In coming to the great victory which virtually closed the war on the Heights of Abraham, we can but be conscious of the domination which the character of Wolfe holds over all the recitals of its events, and the best source of that influence is in the letters which Wright has introduced into his life of Wolfe.[1497]

To the store of letters in Wright, Parkman sought to add others from the Public Record Office, beside the secret instructions given by the king to Wolfe and Saunders. The despatches of Wolfe, as well as those of Saunders, Monckton, and Townshend, are found, of course, in the contemporary magazines. A few letters of Wolfe, not before known, preserved among the Sackville Papers, have recently been printed in the Ninth Report of the Hist. MSS. Commission, Part iii. pp. 74-78. (Brit. Doc. Reports, 1883, vol. xxxvii.)[1498]

There is a printed volume which is known as Wolfe’s instructions to young officers (2d ed., London, 1780), which contains his orders during the time of his service in Canada.
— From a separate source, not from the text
Computed values

r²SCAN+rVV10 predicts that hexagonal ScY2AlO6 (space group P-6m2, hexagonal) has a volume of 12.6 A^3/atom.
LAK predicts that hexagonal palladium monoantimonide (space group P63/mmc, hexagonal) (initialized in the wurtzite phase) has a volume of 26.7 A^3/atom.
PET-OMAD-S (machine-learned potential) predicts that trigonal trimagnesium diarsenide has a volume of 21.0 A^3/atom. In the lab, Mg3As2 (Pn-3m) shows a volume of 22.70 Å³/atom (diffraction).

Manuscript copies of it, seemingly of contemporary date, are occasionally met with, and usually begin with orders in Scotland in 1748, and close with his last order on the “Sutherland,” Sept. 12, 1759.[1499] The general orders of the Quebec campaign, given at greater length than in these Instructions, have been printed in the Hist. Docs., 4th ser., published by the Lit. and Hist. Soc. of Quebec. Various orders are given in the Address of Lorenzo Sabine, on the centennial of the battle.[1500]

A large number of contemporary journals and narratives of the siege of Quebec, both on the English and French sides, have been preserved, most of which have now been printed.[1501]

The letters of Montcalm in the Archives de la Marine mostly pertain to events antecedent to the investment of Quebec. The letters of Vaudreuil are in the Archives Nationales,[1502] while those of Bigot, Lévis, and Montreuil are in the Archives de la Marine et de la Guerre.[1503]